## [Problem details]
Your answer should be the lines below from the one with "We ran DFT-LDA" to the one with "Computed values", both included, given again exactly and with nothing added.

## [Supplied data]
**********

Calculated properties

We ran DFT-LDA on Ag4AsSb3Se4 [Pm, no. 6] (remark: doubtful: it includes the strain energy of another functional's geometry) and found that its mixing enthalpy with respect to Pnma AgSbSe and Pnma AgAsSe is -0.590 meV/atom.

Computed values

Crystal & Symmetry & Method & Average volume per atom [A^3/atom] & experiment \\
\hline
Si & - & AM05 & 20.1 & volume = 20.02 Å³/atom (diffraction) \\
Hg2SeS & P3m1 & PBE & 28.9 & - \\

**********

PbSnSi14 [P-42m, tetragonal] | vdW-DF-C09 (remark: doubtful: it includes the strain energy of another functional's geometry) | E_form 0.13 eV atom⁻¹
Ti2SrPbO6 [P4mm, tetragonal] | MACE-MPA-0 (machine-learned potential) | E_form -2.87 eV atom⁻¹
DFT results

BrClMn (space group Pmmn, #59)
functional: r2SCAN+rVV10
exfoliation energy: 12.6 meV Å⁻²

**********

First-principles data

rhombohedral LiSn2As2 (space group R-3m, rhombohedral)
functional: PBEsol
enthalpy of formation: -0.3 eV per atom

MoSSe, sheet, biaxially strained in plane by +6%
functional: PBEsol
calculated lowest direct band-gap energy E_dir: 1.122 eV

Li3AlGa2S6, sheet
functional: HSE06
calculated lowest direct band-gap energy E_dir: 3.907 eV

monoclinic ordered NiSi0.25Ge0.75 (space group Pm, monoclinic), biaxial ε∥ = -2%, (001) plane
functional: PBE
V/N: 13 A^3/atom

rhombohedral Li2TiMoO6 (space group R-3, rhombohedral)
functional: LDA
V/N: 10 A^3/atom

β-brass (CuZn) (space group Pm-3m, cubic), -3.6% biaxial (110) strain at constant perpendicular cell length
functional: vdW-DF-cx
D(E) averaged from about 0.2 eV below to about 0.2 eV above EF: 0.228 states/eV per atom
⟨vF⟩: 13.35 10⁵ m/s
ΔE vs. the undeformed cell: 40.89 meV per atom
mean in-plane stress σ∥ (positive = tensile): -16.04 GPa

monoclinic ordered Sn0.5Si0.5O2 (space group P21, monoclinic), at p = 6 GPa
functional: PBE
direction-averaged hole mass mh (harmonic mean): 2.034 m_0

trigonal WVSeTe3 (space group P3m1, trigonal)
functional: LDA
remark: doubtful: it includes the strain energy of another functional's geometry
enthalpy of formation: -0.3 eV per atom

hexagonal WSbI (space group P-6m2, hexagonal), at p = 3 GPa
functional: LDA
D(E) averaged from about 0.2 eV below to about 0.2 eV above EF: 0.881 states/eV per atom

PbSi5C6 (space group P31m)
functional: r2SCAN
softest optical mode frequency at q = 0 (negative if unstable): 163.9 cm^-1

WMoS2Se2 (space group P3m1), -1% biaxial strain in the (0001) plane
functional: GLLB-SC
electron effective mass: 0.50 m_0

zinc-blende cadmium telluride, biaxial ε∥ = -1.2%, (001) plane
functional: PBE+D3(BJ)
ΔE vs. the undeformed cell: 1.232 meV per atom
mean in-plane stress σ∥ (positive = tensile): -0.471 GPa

**********

## [Written solution]
We ran DFT-LDA on Ag4AsSb3Se4 [Pm, no. 6] (remark: doubtful: it includes the strain energy of another functional's geometry) and found that its mixing enthalpy with respect to Pnma AgSbSe and Pnma AgAsSe is -0.590 meV/atom.

Computed values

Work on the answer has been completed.